Estimating the Glacial Atlantic Deep Water Circulation by Combining Simulations and Proxy Observations of Nutrient Distributions

Past climate changes provide an independent test of models used for the projections of future climate change. Simulations of the deep ocean circulation in the Atlantic with coupled ocean-atmosphere models show a large spread both for glacial climate as well as for greenhouse warming simulations. The glacial simulations display a range from a totally collapsed circulation to an increased circulation compared with present day. From decades of measurements on deep sea sediment cores a large database exists of the glacial ocean. Can we use this information to improve projections? Intuitively we would grant more confidence in a projection of a model that is consistent with the glacial proxy information than one that isn't.
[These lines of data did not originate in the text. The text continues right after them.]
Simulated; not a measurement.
{"formula": "Mg2RhBi", "space_group": "P4/mmm", "property": "electric field gradients and quadrupole couplings", "method": {"name": "r²SCAN", "program": "dft", "known_error": "In our tests on 74 crystals, 83 quadrupole couplings of various elements lay typically 10% from the measured ones, and within 25% four times in five, though small ones can be far off."}, "notes": ["The gradients are for atoms at rest. Vzz is the tensor's principal value of largest size. A coupling is the size of eQVzz/h, for the isotope's tabulated quadrupole moment Q (Stone, IAEA, INDC(NDS)-0833, 2021, and for Bi arXiv:2503.19488). The gradients are calculated with harder PAW data than usual, which can change the gradients at elements other than Bi by about a tenth.", "Spin–orbit coupling is left out, which can move the gradients at and beside Bi. In our tests it moved some heavy elements' by next to nothing, and Bi's in Bi₂Se₃ by over half."], "caution": "Some of these results are doubtful; see the notes after them.", "structure": {"cell": {"a": 3.228, "c": 7.847}, "sites": [["Mg", "2g", 0, 0, 0.1824], ["Rh", "1c", 0.5, 0.5, 0], ["Bi", "1d", 0.5, 0.5, 0.5]], "relaxed_in": "r²SCAN", "starting_structure": "a calculated one from the Alexandria database"}, "values": {"sites": {"Mg": {"Vzz_1e21_V_per_m2": 0.93, "asymmetry": 0.0, "isotope": "25Mg", "quadrupole_coupling_size_MHz": 4.47, "highest_NQR_line_MHz": 1.34}, "Rh": {"Vzz_1e21_V_per_m2": 6.2, "asymmetry": 0.0}, "Bi": {"Vzz_1e21_V_per_m2": -19.7, "asymmetry": 0.0, "Vzz_axis": "along c", "isotope": "209Bi", "quadrupole_coupling_size_MHz": 201, "highest_NQR_line_MHz": 33.4}}}, "ground_state": {"method": "r²SCAN", "program": "dft", "energy_above_hull_meV_per_atom": 94, "magnetic_order": "none"}, "notes_on_the_results": {"notes": ["By Löwdin's projections, Bi's p orbital along the axis of Vzz holds 1.46 electrons, and the two across it 1.14 each on average. These counts move charge from anions to cations, so they compare only between sites with like neighbours, and to about 0.03 electron. In our tests such counts followed large changes of a gradient, but not always those of about 10%.", "At Mg and Rh, a coarser mesh of k-points may change the gradient by up to a quarter, or by 0.04 × 10²¹ V/m² where it is small."]}, "run_times": {"this_property": ["r²SCAN single point with electric field gradients (4 atoms, 12,500 k-points, 800 eV cutoff): 29 s on 16 vCPUs (AMD EPYC).", "r²SCAN single point with electric field gradients (4 atoms, 4,732 k-points, 800 eV cutoff): 40 s on 4 vCPUs (AMD EPYC).", "r²SCAN single point (4 atoms, 2,560 k-points): 14 s on 4 vCPUs (AMD EPYC).", "Together these used 11 vCPU-minutes."]}}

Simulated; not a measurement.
{"formula": "Y2Rh3IrP4", "space_group": "P-4m2", "property": "electric field gradients and quadrupole couplings", "method": {"name": "r²SCAN", "program": "our DFT code", "known_error": "In our tests on 74 crystals, 83 quadrupole couplings of various elements lay typically 10% from the measured ones, and within 25% four times in five, though small ones can be far off."}, "notes": ["The gradients are for atoms at rest. Vzz is the tensor's principal value of largest size. A coupling is the size of eQVzz/h, for the isotope's tabulated quadrupole moment Q (Stone, IAEA, INDC(NDS)-0833, 2021). A site's number counts its element's sites in the structure's order. The gradients are calculated with harder PAW data than usual, which can change the gradients at elements other than Ir by about a tenth.", "Spin–orbit coupling is left out, which can move the gradients at and beside Ir. In our tests it moved some heavy elements' by next to nothing, and Bi's in Bi₂Se₃ by over half.", "The gradient at Ir is less sure than the known error says. In our repeats of gradients over 0.3 × 10²¹ V/m² that passed our other checks, our DFT code's and VASP's sizes differed by over a quarter at 17 of 48 sites of Ni and 12 of 44 of Ir, against 4% of all others."], "structure": {"cell": {"a": 4.091, "c": 9.488}, "sites": [["Y", "2g", 0, 0.5, 0.2585], ["Rh", "1a", 0, 0, 0], ["Rh", "2g", 0, 0.5, 0.6142], ["Ir", "1b", 0.5, 0.5, 0], ["P", "1c", 0.5, 0.5, 0.5], ["P", "1d", 0, 0, 0.5], ["P", "2g", 0, 0.5, 0.8594]], "relaxed_in": "r²SCAN", "starting_structure": "a calculated one from the Alexandria database"}, "values": {"sites": {"Y": {"Vzz_1e21_V_per_m2": 0.46, "asymmetry": 0.12}, "Rh1": {"Vzz_1e21_V_per_m2": -7.65, "asymmetry": 0.0}, "Rh2": {"Vzz_1e21_V_per_m2": -2.87, "asymmetry": 0.19}, "P1": {"Vzz_1e21_V_per_m2": -3.06, "asymmetry": 0.0}, "P2": {"Vzz_1e21_V_per_m2": -2.84, "asymmetry": 0.0}, "P3": {"Vzz_1e21_V_per_m2": -2.07, "asymmetry": 0.28}}}, "ground_state": {"method": "r²SCAN", "program": "our DFT code", "energy_above_hull_meV_per_atom": 74, "magnetic_order": "none"}, "notes_on_the_results": {"notes": ["By Löwdin's projections, Ir's d orbitals hold 8.06 electrons, and dxy + dx²−y² − (dxz + dyz)/2 − dz² is −0.13, with z along the axis of Vzz. These counts move charge from anions to cations, so they compare only between sites with like neighbours, and to about 0.03 electron. A positive imbalance makes Vzz more positive, but uneven p orbitals, which aren't counted, often outweigh it.", "At Y, Rh1, Rh2, P1, P2 and P3, a coarser mesh of k-points may change the gradient by up to a quarter, or by 0.04 × 10²¹ V/m² where it is small."]}, "run_times": {"this_property": ["Our DFT code, r²SCAN single point with electric field gradients (10 atoms, 2,352 k-points, 800 eV cutoff): 56 s on 16 vCPUs (AMD EPYC).", "Our DFT code, r²SCAN single point with electric field gradients (10 atoms, 1,152 k-points, 800 eV cutoff): 1.9 min on 4 vCPUs (AMD EPYC).", "Our DFT code, r²SCAN single point (10 atoms, 576 k-points): 35 s on 4 vCPUs (AMD EPYC).", "Together these used 25 vCPU-minutes."]}}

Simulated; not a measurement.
{"formula": "LaSc3Te6", "space_group": "P2_1/m", "property": "band gap under pressure", "method": {"name": "r²SCAN+rVV10, from cells of slightly less and more volume with the shape and atoms relaxed, at 0 K", "program": "dft", "known_error": "In our tests of r²SCAN on nine mostly stiff crystals without moments, the gap's dE/d ln V was on average 1.0 eV from the measured one and its dE/dP 7 meV per GPa, though a soft crystal's error per GPa can be many times that."}, "notes": ["The remaining notes are on the crystal's structure and ground state.", "The ground state's band edges weren't searched for again with spin–orbit coupling, so its gap with that may be too wide. The ground state's two gaps alone don't show whether spin–orbit coupling has inverted the bands."], "caution": "Some of these results are doubtful; see the notes after them.", "structure": {"cell": {"a": 12.098, "b": 4.25, "c": 12.357, "beta": 109.42}, "sites": [["La", "2e", 0.0519, 0.25, 0.2021], ["Sc", "2e", 0.1568, 0.25, 0.5864], ["Sc", "2e", 0.4434, 0.25, 0.3394], ["Sc", "2e", 0.68, 0.25, 0.001], ["Te", "2e", 0.1259, 0.25, 0.9681], ["Te", "2e", 0.3885, 0.25, 0.5574], ["Te", "2e", 0.4799, 0.25, 0.116], ["Te", "2e", 0.7264, 0.25, 0.77], ["Te", "2e", 0.7962, 0.25, 0.2514], ["Te", "2e", 0.9162, 0.25, 0.5868]], "relaxed_in": "r²SCAN+rVV10", "starting_structure": "a calculated one from the Alexandria database"}, "values": {"gap_slope_with_pressure_meV_per_GPa": -27.1, "gap_slope_with_log_volume_eV": 1.46, "least_direct_gap_slope_with_log_volume_eV": 1.29, "hydrostatic_bulk_modulus_GPa": 53.9}, "ground_state": {"method": "r²SCAN+rVV10", "program": "dft", "energy_above_hull_meV_per_atom": 32, "band_gap_eV": 0.22, "band_gap_with_spin_orbit_eV": 0.13, "magnetic_order": "none"}, "notes_on_the_results": {"notes": ["With 1% less and more volume (steps of 0.01 in ln V), and the shape and atoms relaxed, the pressure changes by +0.55 and −0.53 GPa, which is a bulk modulus of 53.9 GPa. Each 1% of volume changes a by 0.39%, b by 0.37% and c by 0.27%, and the angles too.", "The r²SCAN+rVV10 gap changes by −15 meV when squeezed and by +15 meV when stretched, so dE/d ln V is 1.46 eV and dE/dP is −27.1 meV per GPa.", "The least direct gap changes by −13 meV when squeezed and by +13 meV when stretched, so its dE/d ln V is 1.29 eV and its dE/dP is −23.9 meV per GPa.", "Spin–orbit coupling may invert the bands, and these values, which leave it out, could then be far off.", "The remaining notes are on the crystal's structure and ground state.", "In r²SCAN+rVV10, a gap as narrow as this crystal's is often half the real one, or less."]}, "run_times": {"this_property": ["r²SCAN+rVV10 relaxation in a fixed cell, 9 runs (20 atoms, 81 k-points): from 23 s (3 steps) to 89 s (5 steps) on 16 vCPUs, summing to 8.2 min.", "r²SCAN+rVV10 single point with band energies, 3 runs (20 atoms, 48 k-points): from 34 s (bands at 83 k-points) to 46 s (bands at 84 k-points) on 16 vCPUs (Intel Xeon), summing to 2.0 min.", "Together these used 2.7 vCPU-hours."]}}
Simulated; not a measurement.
{"formula": "Ba8SrCa3W4O24", "space_group": "P-1", "property": "Bader charges", "method": {"name": "r²SCAN, with Bader's analysis of the density", "program": "our DFT code", "known_error": "In our tests on over 100 crystals, our DFT code's and VASP's mean charges of an element differed by 0.01 e in the median, and by about 0.3 e at most, in perchlorates, where our DFT code's match a calculation with all the electrons."}, "notes": ["A Bader charge is not an oxidation state: in a salt it's usually smaller, and in an alloy it also counts how the atoms share the space.", "Our own script averages the atoms' charges, and gives any maximum of the density on a bond between two like atoms of a non-metal or metalloid to those atoms.", "The values leave out spin–orbit coupling.", "The remaining notes are on the crystal's structure and ground state.", "In a wide-gap oxide of Ti, V, Nb, Ta, Mo or W, the gap in r²SCAN is typically 0 to 15% below the measured edge of absorption, by our tests."], "values": {"mean_charges_e": {"Ba": 1.6, "Sr": 1.58, "Ca": 1.57, "W": 3.13, "O": -1.32}, "mean_basin_volumes_Å3": {"Ba": 23.2, "Sr": 15.0, "Ca": 11.0, "W": 8.5, "O": 14.0}}, "structure": {"cell": {"a": 5.946, "b": 10.405, "c": 10.324, "alpha": 80.79, "beta": 73.3, "gamma": 89.97}, "sites": [["Ba", "2i", 0.0655, 0.6829, 0.8743], ["Ba", "2i", 0.1928, 0.0638, 0.6203], ["Ba", "2i", 0.3131, 0.4377, 0.3755], ["Ba", "2i", 0.4356, 0.8051, 0.1285], ["Sr", "1a", 0, 0, 0], ["Ca", "1e", 0.5, 0.5, 0], ["Ca", "2i", 0.2484, 0.7511, 0.5005], ["W", "2i", 0.1257, 0.3782, 0.7474], ["W", "2i", 0.3705, 0.1266, 0.252], ["O", "2i", 0.0621, 0.2116, 0.8641], ["O", "2i", 0.0802, 0.6717, 0.3515], ["O", "2i", 0.1211, 0.1972, 0.3836], ["O", "2i", 0.1389, 0.5555, 0.127], ["O", "2i", 0.1414, 0.0839, 0.1666], ["O", "2i", 0.1891, 0.5469, 0.6328], ["O", "2i", 0.3106, 0.9571, 0.3693], ["O", "2i", 0.3289, 0.4278, 0.8496], ["O", "2i", 0.3899, 0.9456, 0.8794], ["O", "2i", 0.3894, 0.31, 0.6246], ["O", "2i", 0.4115, 0.8267, 0.6536], ["O", "2i", 0.438, 0.2947, 0.1339]], "relaxed_in": "r²SCAN", "starting_structure": "a calculated one from the Materials Project"}, "ground_state": {"method": "r²SCAN", "program": "our DFT code", "energy_above_hull_meV_per_atom": 2, "magnetic_order": "none"}, "run_times": {"this_property": ["Our DFT code, r²SCAN single point with Bader charges (40 atoms, 72 k-points): 27 s on 16 vCPUs (AMD EPYC)."]}}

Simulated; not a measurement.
{"formula": "CaTi4Se8", "space_group": "R-3m", "property": "altermagnetism and spin splitting", "method": {"name": "r²SCAN", "program": "dft", "known_error": "Its classing of a given order agreed with a second analysis for all 137 antiferromagnets in our tests, so it is as sure as the calculated order and structure."}, "notes": ["In the calculated order, spins are parallel out to 7.24 Å, and opposed in all of the Ti1–Ti2 pairs at 7.28 Å and in all of the Ti2–Ti2 pairs at 7.28 Å. An element's sites are numbered as they come in the structure. The real crystal's pattern can be another.", "The remaining notes are on the crystal's structure and ground state.", "Without a U, r²SCAN can turn an insulating sulfide or selenide with moments into a metal, as r²SCAN did GaV₄S₈ in our tests, though most such metals had no gap in HSE06 either."], "caution": "The crystal's structure or ground state is in some doubt; see the notes after the results.", "structure": {"cell": {"a": 7.239, "c": 20.913}, "sites": [["Ca", "3a", 0, 0, 0], ["Ti", "3b", 0, 0, 0.5], ["Ti", "9d", 0.5, 0, 0.5], ["Se", "6c", 0, 0, 0.238], ["Se", "18h", 0.1644, 0.8356, 0.5727]], "relaxed_in": "r²SCAN", "starting_structure": "a calculated one from the Alexandria database"}, "values": {"is_altermagnet": false, "largest_spin_moment_within_a_sphere_μB": 0.57}, "ground_state": {"method": "r²SCAN", "program": "dft", "energy_above_hull_meV_per_atom": 11, "magnetic_order": "antiferromagnetic", "kind_of_order_is_decided_in_this_method": false}, "notes_on_the_results": {"notes": ["It isn't an altermagnet, since a translation takes one spin's atoms to the other's, which makes the two spins' bands the same at every k-point. None of the orders that were searched is one.", "The remaining notes are on the crystal's structure and ground state.", "The magnetic order is undecided, since the lowest states are too close to rank with confidence. DFT often gives a metal weak moments that the real one lacks, so this one's may not be real."]}}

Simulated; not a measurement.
{"formula": "SrNiO3", "space_group": "P6_3/mmc", "property": "infrared spectrum", "method": {"name": "r²SCAN+U (U = 2.4 eV on Ni), from the harmonic vibrations at Γ and the Born charges", "program": "dft", "known_error": "In our tests of r²SCAN on 200 measured infrared and Raman lines of 41 crystals, half of the frequencies were within 1.6% and nine in ten within 7%, soft ones worst, but no intensity was compared with a measurement."}, "notes": ["By symmetry, the optical modes are A1g + E1g + 3E2g, seen in Raman spectra alone; 2A2u + 3E1u, seen in infrared spectra alone; and A2g + 2B1g + B1u + 2B2u + 2E2u, seen in neither.", "The lines are at their harmonic, transverse frequencies, and a negative one is imaginary. Stability away from Γ wasn't calculated. Only some are described one by one, mostly the strongest. Intensities are areas, averaged over directions and for a mole of the formula as it's written. A relative one has the largest as 100, and is null where symmetry forbids the line. Brackets give the direction of the field that is absorbed. Only the main shares of the kinetic energy are given. A line with no motion named may still stretch bonds.", "The remaining notes are on the crystal's structure and ground state.", "In a compound of low-spin Fe, Co or Ni without moments, the gap in r²SCAN+U can be too wide as well as too narrow."], "caution": "The crystal's structure or ground state is in some doubt; see the notes after the results.", "structure": {"cell": {"a": 5.379, "c": 4.734}, "sites": [["Sr", "2c", "1/3", "2/3", 0.25], ["Ni", "2a", 0, 0, 0], ["O", "6h", 0.8459, 0.6918, 0.25]], "relaxed_in": "r²SCAN+U (U = 2.4 eV on Ni)", "starting_structure": "a calculated one from the Materials Cloud three-dimensional crystals database, as copied in the data set Massive Atomic Diversity"}, "values": {"infrared_active_lines": 5, "strongest_line_cm-1": null, "as_calculated_for_the_unstable_structure": {"strongest_line_cm-1": 494, "its_intensity_km_per_mol": 1468, "total_intensity_km_per_mol": 2675, "highest_polar_longitudinal_frequency_cm-1": 683, "lines": [{"frequency_cm-1": -46, "symmetry": "A2u (∥ c)", "relative_intensity": 12, "raman_active": false, "kinetic_energy": "Sr 55%, Ni 23%, O 22%"}, {"frequency_cm-1": 150, "symmetry": "E1u (⊥ c)", "relative_intensity": 26, "raman_active": false, "kinetic_energy": "Sr 55%, Ni 24%, O 21%"}, {"frequency_cm-1": 494, "symmetry": "A2u (∥ c)", "relative_intensity": 100, "raman_active": false, "kinetic_energy": "O 53%, Ni 47%", "motion": "stretches Ni–O"}, {"frequency_cm-1": 632, "symmetry": "E1u (⊥ c)", "relative_intensity": 44, "raman_active": false, "kinetic_energy": "O 62%, Ni 38%", "motion": "stretches Ni–O"}, {"frequency_cm-1": 679, "symmetry": "B2u", "relative_intensity": null, "raman_active": false, "kinetic_energy": "O 57%, Ni 43%", "motion": "stretches Ni–O"}], "all_absorbing_lines_cm-1": [-46, 150, 434, 494, 632], "their_relative_intensities": [12, 26, 1, 100, 44]}}, "ground_state": {"method": "r²SCAN+U", "program": "dft", "energy_above_hull_meV_per_atom": 17, "magnetic_order": "none"}, "notes_on_the_results": {"notes": ["No line or strength counts as a value, since the structure is unstable.", "The Born charges, as means over directions and each element's atoms, are 2.88 for Sr, 2.39 for Ni and −1.76 for O.", "An imaginary frequency means that in r²SCAN+U the crystal would distort along that vibration. Moving the atoms along the vibration at 46i cm⁻¹ would lower the space group to P6_3mc.", "The remaining notes are on the crystal's structure and ground state.", "The crystal lies 17 meV per atom above another structure of this formula, one from our own calculations in space group Pnma."]}, "run_times": {"this_property": ["r²SCAN+U DFPT Γ-point phonons, permittivity and Born charges with their ground state (10 atoms, 150 k-points, 6×6×6 k-mesh for the field's response in a reduced basis): 3.2 min on 16 vCPUs (AMD EPYC)."]}}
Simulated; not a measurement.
{"formula": "SrAcAgSe3", "space_group": "P2_1/m", "property": "Bader charges", "method": {"name": "r²SCAN+rVV10, with Bader's analysis of the density", "program": "our DFT code", "known_error": "In our tests on over 100 crystals, our DFT code's and VASP's mean charges of an element differed by 0.01 e in the median, and by about 0.3 e at most, in perchlorates, where our DFT code's match a calculation with all the electrons."}, "notes": ["Sites are numbered by element in the order of the structure's list, and are given only where an element's atoms differ by 0.05 e or more.", "A Bader charge is not an oxidation state: in a salt it's usually smaller, and in an alloy it also counts how the atoms share the space.", "Our own script averages the atoms' charges, and gives any maximum of the density on a bond between two like atoms of a non-metal or metalloid to those atoms.", "The values leave out spin–orbit coupling.", "The remaining notes are on the crystal's structure and ground state.", "r²SCAN+rVV10 puts Cu's and Ag's filled d levels too high, so such a compound's gap is typically 0.6 to 1.1 eV too narrow, and can close."], "structure": {"cell": {"a": 8.952, "b": 4.312, "c": 9.375, "beta": 100.81}, "sites": [["Ag", "2e", 0.0846, 0.25, 0.0759], ["Sr", "2e", 0.1749, 0.25, 0.7245], ["Ac", "2e", 0.6683, 0.25, 0.681], ["Se", "2e", 0.0953, 0.25, 0.3651], ["Se", "2e", 0.5832, 0.25, 0.3406], ["Se", "2e", 0.7688, 0.25, 0.0123]], "relaxed_in": "r²SCAN+rVV10", "starting_structure": "a calculated one from the Alexandria database"}, "values": {"mean_charges_e": {"Ag": 0.14, "Sr": 1.54, "Ac": 1.98, "Se": -1.22}, "charges_of_unlike_sites_e": {"Se1": -1.28, "Se2": -1.39, "Se3": -0.99}, "mean_basin_volumes_Å3": {"Ag": 20.4, "Sr": 20.1, "Ac": 25.3, "Se": 37.0}}, "ground_state": {"method": "r²SCAN+rVV10", "program": "our DFT code", "energy_above_hull_meV_per_atom": 64, "magnetic_order": "none"}, "run_times": {"this_property": ["Our DFT code, r²SCAN+rVV10 single point with Bader charges (12 atoms, 120 k-points): 25 s on 16 vCPUs (Intel Xeon)."]}}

In order to assess if a model simulation is consistent (or not) with the proxy record it is necessary to translate the proxy record (e.g. tracer distributions like d13C) into quantities that are simulated by the models (e.g. mass flux). What was the mass flux of the glacial Atlantic overturning circulation? Here I compare different simulations of nutrient patterns using a coupled circulation-ecosystem-nutrient cycle model with a recent compilation of observations (Curry and Oppo 2005, Paleoceanography 20) of West Atlantic d13C data. Simulated nutrient patterns are converted to d13C using the present day linear relation. The results suggest that the mass flux of the glacial North Atlantic overturning was reduced by about 50% compared to present day and North Atlantic Deep Water was shallower (restricted to the upper 2 km). The best estimate (correlation of 0.87 with the observations) reproduces increased d13C concentrations (lower nutrient values) in the upper 2 km of the North Atlantic and a stronger vertical gradient at mid depths. None of the simulations reproduces the very low d13C values of glacial Antarctic Bottom Water. This suggests that changes in the air sea gas exchange of d13C in the Southern Ocean (which are not considered in the simulations) caused this depletion.